Exercise: Decide whether each statement agrees with the text on permutations in HOL Light, answering yes or no and quoting the words that settle it: (a) Library/permutations.ml gives permutations on lists. (b) In the set version, the function is specified to be the identity outside the "domain". (c) Using Z as the indexing type offers more pre-proved machinery about number segments.

Selected text:
◇ ◇ ◇

There are a couple of HOL Light library files defining notions of
permutation, the first giving permutations on sets:

Library/permutations.ml

and the second giving permutations on lists

Permutations/*.ml

In your application I think the set one may be more relevant. This
tries to get a somewhat natural and well-behaved notion while sticking
to total functions (exactly the problematic issue you noted). This
is done by specifying that the function be the identity outside the
"domain". Thus, the main notion  is "p permutes s", defined as:

  p permutes s <=> (!x. ~(x IN s) ==> p(x) = x) /\ (!y. ?!x. p x = y)

For example, you could say in your setting

  p permutes {i:num | i < n}

or if you don't mind offsetting the indices:

  p permutes (1..n)

Alas "p permutes (0..n-1)" doesn't quite mean what one might hope
in the case n=0 since subtraction over N gives 0-1=0. One could use
Z instead as the indexing type but this looks uglier and has less
pre-proved machinery about number segments. Or maybe you never
want n-0 anyway, in which case it's fine.

John.


On Wed, Sep 9, 2020 at 3:10 AM D. J. Bernstein  wrote:

> Newbie question: In HOL Light (or in another variant of HOL if that has
> an easier answer), how should I define permutations of {0,1,...,n-1}?
>
> The context I'm starting from is that a "Benes network" is a particular
> map from fixed-length bit sequences to permutations of {0,1,...,n-1}
> when n is a power of 2. It starts with conditionally swapping 0<->1,
> 2<->3, etc., then 0<->2 etc., continuing up and then down powers of 2.
> I've written detailed proofs for a fast parallel algorithm that computes
> suitable bits given a permutation. I'm trying to figure out how easily
> these proofs can be computer-verified with current tools.

◇ ◇ ◇

Data:
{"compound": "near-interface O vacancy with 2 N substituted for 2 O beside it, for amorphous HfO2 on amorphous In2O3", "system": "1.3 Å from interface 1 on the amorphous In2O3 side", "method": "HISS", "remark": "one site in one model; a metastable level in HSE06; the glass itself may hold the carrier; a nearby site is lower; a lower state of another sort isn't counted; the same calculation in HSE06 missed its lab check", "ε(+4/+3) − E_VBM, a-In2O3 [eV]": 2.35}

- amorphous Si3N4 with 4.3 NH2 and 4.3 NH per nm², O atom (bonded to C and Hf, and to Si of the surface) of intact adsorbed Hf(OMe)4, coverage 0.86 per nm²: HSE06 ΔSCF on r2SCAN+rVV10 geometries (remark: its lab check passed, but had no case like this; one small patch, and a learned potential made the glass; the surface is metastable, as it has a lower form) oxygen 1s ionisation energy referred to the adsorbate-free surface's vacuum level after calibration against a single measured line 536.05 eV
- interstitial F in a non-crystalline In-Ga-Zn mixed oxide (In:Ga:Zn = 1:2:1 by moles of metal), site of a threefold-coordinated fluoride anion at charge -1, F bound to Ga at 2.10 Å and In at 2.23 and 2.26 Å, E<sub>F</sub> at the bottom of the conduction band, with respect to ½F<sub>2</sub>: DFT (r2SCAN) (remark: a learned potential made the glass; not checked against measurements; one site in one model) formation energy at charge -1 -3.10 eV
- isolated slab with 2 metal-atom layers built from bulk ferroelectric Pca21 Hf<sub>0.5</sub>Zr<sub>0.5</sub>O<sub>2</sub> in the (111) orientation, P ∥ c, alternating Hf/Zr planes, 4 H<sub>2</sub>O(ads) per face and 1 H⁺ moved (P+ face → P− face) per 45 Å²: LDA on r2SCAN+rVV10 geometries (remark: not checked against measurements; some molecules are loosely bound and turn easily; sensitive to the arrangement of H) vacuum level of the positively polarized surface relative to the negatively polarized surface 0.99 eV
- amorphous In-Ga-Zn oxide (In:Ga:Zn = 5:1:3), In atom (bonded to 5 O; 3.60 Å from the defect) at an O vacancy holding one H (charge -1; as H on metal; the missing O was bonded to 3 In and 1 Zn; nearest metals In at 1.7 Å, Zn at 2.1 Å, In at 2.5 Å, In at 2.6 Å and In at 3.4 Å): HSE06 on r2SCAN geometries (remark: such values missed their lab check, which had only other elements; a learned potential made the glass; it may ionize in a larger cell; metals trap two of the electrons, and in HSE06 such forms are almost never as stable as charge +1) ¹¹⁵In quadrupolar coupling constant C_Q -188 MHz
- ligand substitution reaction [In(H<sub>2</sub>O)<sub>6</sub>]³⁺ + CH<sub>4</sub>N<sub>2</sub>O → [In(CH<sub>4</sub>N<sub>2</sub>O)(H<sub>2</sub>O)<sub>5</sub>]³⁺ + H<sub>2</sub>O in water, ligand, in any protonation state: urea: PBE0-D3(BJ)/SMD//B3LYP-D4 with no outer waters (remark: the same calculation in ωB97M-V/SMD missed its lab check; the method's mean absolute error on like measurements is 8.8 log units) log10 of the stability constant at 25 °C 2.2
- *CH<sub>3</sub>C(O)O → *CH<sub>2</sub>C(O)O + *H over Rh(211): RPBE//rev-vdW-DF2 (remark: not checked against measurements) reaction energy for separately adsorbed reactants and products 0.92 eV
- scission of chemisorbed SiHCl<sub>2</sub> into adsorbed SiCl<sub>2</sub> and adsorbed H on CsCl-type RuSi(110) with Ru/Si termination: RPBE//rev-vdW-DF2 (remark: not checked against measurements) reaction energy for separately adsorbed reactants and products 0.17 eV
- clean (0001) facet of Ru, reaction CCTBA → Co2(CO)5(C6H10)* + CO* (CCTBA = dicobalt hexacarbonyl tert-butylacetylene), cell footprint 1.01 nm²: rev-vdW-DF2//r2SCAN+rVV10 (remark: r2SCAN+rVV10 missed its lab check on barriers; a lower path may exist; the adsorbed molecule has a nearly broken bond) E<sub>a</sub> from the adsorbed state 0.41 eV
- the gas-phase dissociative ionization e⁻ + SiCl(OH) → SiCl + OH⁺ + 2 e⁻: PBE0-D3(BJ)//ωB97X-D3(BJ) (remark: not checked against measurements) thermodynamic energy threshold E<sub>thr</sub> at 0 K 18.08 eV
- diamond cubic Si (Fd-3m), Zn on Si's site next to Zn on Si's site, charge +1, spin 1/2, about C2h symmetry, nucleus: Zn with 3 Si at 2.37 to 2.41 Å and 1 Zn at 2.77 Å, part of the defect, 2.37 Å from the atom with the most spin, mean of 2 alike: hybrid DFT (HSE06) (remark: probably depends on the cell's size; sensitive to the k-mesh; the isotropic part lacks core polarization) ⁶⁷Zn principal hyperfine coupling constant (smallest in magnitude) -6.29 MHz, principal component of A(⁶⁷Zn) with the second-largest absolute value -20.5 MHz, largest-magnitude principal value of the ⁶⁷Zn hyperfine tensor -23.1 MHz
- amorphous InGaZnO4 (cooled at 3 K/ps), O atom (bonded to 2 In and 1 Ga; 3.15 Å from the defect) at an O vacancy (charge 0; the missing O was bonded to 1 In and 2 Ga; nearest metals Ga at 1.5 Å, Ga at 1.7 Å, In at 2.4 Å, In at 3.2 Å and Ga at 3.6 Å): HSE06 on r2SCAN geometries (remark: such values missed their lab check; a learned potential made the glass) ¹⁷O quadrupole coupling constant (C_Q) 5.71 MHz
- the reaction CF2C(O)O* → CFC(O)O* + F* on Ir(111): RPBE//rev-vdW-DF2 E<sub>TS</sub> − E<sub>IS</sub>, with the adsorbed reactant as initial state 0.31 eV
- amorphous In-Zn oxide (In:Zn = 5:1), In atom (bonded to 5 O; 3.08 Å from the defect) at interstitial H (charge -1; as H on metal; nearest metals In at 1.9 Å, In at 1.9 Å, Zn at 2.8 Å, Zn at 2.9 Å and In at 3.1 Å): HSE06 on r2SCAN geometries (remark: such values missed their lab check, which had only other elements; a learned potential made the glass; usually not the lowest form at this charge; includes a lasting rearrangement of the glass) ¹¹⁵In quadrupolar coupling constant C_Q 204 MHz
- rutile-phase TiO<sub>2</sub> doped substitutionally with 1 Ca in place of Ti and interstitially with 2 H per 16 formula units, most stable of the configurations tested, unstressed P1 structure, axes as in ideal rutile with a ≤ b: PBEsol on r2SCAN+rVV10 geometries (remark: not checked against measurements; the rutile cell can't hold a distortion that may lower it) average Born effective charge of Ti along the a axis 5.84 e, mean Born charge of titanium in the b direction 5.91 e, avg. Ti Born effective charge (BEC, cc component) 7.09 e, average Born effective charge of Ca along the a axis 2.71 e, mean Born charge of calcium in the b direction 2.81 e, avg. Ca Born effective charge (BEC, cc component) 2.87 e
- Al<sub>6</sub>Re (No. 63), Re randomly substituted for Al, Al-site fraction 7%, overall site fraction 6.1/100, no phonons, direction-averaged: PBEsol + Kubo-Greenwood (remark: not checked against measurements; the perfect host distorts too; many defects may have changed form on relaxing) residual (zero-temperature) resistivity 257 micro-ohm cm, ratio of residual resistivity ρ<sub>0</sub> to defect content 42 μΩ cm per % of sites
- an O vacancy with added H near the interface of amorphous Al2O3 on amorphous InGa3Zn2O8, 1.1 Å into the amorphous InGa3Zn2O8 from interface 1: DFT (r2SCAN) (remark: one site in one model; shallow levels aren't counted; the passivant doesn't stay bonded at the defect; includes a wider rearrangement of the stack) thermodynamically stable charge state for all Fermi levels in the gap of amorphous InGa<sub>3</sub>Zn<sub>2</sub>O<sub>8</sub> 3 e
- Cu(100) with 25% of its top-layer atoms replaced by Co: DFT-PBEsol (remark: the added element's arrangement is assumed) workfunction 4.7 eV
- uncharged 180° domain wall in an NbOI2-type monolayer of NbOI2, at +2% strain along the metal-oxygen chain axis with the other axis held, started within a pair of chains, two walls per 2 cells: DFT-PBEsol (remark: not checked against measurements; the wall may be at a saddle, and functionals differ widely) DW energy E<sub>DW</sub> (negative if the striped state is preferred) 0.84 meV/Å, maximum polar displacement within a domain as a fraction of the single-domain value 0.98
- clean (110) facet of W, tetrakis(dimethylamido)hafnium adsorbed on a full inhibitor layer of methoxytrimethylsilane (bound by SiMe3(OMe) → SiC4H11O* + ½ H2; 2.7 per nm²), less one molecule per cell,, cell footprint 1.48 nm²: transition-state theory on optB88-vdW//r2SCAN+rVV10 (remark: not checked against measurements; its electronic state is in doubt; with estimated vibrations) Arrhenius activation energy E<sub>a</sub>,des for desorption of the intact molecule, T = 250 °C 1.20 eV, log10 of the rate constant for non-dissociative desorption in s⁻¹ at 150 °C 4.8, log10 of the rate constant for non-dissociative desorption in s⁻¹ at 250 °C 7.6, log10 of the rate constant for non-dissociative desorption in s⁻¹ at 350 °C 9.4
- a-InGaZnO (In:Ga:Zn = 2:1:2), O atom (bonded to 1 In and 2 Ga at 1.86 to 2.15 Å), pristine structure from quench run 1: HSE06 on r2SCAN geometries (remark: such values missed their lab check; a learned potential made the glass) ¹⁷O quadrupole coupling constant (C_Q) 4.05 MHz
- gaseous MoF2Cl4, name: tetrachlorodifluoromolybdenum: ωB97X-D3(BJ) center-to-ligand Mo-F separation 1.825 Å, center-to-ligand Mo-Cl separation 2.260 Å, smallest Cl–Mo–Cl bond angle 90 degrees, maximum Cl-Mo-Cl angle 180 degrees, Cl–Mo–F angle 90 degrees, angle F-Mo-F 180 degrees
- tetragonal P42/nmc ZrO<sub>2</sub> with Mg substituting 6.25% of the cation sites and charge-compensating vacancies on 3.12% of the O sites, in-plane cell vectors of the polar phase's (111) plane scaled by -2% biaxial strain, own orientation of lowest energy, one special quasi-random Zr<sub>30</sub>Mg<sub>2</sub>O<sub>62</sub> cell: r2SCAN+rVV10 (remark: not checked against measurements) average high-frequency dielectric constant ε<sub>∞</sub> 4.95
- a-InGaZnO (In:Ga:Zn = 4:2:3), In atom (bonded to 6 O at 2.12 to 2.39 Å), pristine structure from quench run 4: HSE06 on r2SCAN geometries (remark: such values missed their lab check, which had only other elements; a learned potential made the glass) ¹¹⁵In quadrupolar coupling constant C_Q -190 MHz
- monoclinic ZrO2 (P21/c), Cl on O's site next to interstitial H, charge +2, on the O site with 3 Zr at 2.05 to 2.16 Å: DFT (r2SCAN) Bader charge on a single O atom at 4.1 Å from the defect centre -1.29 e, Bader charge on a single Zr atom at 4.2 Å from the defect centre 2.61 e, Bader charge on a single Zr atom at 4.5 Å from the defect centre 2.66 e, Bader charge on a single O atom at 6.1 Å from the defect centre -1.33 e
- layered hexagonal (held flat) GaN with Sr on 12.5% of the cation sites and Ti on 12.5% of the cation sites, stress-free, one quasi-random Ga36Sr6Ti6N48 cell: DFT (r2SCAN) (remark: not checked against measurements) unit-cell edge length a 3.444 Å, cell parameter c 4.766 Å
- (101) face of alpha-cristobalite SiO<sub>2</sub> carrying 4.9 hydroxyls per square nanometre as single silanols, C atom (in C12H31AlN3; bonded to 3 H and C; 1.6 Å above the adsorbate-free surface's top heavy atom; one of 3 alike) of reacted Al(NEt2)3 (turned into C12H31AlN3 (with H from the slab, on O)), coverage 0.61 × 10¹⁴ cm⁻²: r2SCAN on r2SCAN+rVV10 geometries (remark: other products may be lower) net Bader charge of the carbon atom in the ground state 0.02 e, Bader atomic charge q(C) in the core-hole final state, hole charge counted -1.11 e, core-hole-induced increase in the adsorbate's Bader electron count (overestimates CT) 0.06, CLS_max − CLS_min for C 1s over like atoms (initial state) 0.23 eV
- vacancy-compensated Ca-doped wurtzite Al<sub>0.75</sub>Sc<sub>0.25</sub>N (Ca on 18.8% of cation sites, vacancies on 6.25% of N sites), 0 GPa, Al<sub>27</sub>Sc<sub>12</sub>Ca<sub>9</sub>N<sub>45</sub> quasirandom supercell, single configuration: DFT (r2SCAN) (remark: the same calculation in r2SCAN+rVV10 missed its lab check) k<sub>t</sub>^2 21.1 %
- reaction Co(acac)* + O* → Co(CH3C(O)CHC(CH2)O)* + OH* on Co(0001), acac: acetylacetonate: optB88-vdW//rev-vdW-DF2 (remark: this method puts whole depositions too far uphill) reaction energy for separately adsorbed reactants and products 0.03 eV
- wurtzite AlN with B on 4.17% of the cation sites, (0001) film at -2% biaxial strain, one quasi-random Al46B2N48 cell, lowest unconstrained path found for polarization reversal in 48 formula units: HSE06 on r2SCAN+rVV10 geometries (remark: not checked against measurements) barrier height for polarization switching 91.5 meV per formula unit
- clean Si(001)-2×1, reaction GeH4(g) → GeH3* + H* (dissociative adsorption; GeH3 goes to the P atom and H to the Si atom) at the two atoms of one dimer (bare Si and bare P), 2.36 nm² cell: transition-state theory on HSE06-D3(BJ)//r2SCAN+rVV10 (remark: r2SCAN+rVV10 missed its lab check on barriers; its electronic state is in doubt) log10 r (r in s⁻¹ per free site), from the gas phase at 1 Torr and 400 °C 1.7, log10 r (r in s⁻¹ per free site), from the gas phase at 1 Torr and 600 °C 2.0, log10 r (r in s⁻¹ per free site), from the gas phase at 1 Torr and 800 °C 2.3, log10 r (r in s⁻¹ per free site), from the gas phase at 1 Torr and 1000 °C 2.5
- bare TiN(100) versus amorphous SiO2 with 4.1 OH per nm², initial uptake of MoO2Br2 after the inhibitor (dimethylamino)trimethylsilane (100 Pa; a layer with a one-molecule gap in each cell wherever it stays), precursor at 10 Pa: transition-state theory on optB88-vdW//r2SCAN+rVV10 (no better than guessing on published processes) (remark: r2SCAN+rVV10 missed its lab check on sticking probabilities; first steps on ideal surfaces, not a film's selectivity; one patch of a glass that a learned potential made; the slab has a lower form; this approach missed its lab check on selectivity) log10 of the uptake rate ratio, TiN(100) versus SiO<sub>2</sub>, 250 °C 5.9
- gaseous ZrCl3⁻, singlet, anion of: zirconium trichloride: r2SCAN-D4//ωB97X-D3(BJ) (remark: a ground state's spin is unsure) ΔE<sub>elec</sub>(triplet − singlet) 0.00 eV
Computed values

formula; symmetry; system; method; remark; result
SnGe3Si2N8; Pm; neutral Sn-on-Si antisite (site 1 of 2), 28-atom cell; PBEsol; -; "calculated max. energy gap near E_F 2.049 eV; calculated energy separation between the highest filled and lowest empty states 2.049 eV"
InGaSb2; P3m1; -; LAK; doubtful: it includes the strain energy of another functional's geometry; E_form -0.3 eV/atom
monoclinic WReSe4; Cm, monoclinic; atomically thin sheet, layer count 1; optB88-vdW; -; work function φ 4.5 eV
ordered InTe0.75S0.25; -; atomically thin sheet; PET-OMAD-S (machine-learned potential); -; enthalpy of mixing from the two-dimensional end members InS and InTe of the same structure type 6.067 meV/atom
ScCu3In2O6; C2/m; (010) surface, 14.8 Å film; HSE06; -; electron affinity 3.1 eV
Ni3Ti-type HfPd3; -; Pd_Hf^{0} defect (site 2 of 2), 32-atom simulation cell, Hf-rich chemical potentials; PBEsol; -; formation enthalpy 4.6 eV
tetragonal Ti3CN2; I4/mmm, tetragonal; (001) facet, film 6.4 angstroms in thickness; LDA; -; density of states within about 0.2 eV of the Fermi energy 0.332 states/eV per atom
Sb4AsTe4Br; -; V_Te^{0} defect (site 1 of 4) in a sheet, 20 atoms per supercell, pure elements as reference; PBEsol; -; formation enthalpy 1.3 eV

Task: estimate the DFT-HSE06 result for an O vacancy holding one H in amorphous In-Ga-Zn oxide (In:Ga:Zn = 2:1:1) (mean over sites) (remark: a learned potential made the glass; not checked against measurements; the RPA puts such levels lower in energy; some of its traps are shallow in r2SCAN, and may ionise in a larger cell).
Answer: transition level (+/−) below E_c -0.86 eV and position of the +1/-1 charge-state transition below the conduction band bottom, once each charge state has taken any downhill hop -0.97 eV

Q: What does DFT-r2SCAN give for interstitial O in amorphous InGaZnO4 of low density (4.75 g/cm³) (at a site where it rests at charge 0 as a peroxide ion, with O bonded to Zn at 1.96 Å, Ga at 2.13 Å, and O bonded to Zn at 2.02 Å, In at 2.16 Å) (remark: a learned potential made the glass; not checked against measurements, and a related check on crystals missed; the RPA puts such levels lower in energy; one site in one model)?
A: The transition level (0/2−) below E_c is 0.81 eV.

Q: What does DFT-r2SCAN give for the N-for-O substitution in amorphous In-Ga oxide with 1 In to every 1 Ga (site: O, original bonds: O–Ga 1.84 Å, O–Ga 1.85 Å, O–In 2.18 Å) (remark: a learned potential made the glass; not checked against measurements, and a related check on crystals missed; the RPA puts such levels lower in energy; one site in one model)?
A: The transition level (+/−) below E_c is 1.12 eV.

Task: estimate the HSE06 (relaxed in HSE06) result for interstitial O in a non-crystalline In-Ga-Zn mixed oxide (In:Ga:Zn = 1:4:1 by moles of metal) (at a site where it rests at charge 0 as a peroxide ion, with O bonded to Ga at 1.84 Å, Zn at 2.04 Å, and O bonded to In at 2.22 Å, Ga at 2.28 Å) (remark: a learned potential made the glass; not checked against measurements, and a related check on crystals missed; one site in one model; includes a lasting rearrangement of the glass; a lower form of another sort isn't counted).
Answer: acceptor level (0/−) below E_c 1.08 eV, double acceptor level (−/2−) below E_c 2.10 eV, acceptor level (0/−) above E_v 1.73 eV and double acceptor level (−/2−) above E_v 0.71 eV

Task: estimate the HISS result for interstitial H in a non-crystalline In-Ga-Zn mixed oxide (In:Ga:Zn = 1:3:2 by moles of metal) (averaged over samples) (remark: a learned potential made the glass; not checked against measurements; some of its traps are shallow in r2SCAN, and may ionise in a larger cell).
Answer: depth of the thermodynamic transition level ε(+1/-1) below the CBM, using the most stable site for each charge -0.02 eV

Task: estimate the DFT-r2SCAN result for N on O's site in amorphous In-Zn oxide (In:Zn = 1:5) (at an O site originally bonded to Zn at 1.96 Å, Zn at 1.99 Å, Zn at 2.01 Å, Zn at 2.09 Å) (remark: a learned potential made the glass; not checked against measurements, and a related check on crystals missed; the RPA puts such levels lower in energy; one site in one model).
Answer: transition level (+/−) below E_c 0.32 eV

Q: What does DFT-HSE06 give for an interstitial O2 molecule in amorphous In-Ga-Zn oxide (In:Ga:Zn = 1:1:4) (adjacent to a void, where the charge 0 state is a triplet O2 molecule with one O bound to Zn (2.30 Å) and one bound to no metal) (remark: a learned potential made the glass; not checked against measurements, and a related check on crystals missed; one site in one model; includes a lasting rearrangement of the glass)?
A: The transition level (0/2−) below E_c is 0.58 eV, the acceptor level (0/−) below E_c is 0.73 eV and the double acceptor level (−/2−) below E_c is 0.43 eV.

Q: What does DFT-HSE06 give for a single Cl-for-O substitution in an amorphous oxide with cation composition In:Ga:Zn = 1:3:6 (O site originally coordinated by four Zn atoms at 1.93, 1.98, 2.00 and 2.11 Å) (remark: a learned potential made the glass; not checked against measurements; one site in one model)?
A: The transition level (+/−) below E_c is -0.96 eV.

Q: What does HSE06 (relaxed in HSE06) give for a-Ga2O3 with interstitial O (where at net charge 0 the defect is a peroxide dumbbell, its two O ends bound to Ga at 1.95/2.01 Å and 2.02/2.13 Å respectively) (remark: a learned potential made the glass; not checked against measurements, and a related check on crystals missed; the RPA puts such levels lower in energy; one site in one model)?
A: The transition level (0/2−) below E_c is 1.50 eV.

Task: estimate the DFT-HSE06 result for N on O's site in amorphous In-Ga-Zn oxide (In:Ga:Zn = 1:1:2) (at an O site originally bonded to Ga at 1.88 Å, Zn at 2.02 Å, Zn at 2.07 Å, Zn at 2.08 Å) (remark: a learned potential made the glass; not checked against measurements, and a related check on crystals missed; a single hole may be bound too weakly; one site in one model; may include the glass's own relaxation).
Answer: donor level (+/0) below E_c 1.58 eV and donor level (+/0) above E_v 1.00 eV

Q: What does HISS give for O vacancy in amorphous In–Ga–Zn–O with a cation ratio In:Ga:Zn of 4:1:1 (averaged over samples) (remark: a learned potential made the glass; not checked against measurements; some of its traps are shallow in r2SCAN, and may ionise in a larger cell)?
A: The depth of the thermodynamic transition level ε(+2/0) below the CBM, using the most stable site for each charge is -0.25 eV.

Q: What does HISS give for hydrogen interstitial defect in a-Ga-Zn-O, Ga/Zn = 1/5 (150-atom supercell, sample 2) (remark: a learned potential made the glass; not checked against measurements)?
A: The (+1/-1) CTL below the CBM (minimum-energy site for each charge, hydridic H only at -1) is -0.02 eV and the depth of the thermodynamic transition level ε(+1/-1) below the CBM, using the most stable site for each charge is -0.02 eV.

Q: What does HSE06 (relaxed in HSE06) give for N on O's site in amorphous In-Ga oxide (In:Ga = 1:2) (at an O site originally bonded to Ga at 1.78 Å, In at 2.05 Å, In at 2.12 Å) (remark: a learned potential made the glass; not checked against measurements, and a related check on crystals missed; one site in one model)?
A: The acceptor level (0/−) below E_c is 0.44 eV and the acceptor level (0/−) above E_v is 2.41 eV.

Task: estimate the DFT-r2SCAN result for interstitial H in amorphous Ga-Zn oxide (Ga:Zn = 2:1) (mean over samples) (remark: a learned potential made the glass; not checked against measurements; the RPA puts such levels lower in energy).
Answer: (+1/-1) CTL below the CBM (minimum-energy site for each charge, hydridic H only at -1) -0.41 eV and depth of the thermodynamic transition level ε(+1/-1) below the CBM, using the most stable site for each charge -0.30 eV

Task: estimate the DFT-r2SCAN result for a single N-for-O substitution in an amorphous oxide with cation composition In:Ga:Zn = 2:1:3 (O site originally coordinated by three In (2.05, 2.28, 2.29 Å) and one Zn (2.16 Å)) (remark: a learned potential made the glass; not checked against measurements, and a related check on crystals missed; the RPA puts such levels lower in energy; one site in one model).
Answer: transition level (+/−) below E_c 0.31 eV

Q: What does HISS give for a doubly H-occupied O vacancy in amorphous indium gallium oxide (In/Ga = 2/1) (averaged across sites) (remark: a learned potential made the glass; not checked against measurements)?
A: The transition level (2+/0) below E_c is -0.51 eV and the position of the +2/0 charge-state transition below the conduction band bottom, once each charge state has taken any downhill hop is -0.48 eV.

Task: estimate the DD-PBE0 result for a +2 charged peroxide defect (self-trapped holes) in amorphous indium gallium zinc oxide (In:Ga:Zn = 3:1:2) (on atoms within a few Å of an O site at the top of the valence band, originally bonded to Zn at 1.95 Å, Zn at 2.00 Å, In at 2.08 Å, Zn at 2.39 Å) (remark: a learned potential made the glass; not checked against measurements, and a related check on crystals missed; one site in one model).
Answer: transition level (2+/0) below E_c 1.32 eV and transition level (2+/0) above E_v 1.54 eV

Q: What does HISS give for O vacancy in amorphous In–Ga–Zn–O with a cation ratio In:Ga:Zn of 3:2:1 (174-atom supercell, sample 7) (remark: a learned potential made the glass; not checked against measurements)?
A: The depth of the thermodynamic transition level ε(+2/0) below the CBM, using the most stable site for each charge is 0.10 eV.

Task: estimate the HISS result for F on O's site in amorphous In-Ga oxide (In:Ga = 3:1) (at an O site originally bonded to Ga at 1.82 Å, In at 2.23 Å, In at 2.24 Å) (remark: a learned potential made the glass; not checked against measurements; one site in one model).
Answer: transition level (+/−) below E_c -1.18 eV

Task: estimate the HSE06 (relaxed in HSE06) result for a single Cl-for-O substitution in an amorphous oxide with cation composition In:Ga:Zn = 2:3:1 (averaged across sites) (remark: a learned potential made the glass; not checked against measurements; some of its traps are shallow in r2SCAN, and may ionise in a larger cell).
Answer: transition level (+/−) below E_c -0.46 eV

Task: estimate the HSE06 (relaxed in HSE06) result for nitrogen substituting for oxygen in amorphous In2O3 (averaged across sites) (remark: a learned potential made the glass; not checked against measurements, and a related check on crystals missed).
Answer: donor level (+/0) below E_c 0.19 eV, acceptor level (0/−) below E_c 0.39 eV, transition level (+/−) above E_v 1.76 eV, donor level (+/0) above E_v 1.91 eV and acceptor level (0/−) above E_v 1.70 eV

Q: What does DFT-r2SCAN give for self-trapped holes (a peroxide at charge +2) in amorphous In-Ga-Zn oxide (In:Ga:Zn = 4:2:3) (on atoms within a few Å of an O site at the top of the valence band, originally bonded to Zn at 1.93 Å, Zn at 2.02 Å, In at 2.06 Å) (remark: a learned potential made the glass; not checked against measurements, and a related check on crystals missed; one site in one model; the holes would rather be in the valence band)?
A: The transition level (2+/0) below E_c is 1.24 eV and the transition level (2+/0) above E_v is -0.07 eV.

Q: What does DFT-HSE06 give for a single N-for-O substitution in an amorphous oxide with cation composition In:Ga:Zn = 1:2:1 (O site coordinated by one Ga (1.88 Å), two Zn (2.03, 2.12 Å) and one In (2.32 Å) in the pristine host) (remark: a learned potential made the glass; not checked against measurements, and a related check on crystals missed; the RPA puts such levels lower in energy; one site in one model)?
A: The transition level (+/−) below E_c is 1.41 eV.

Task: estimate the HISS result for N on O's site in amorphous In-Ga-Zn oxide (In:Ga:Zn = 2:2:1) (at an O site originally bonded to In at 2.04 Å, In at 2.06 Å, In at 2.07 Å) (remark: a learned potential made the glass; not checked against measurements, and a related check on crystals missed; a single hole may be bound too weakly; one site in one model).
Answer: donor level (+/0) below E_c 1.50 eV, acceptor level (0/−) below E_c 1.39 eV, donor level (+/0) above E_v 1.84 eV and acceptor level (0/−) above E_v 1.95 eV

◇ ◇ ◇

Expected output: (a) No: "the first giving permutations on sets". (b) Yes: "specifying that the function be the identity outside the "domain"". (c) No: "has less pre-proved machinery about number segments".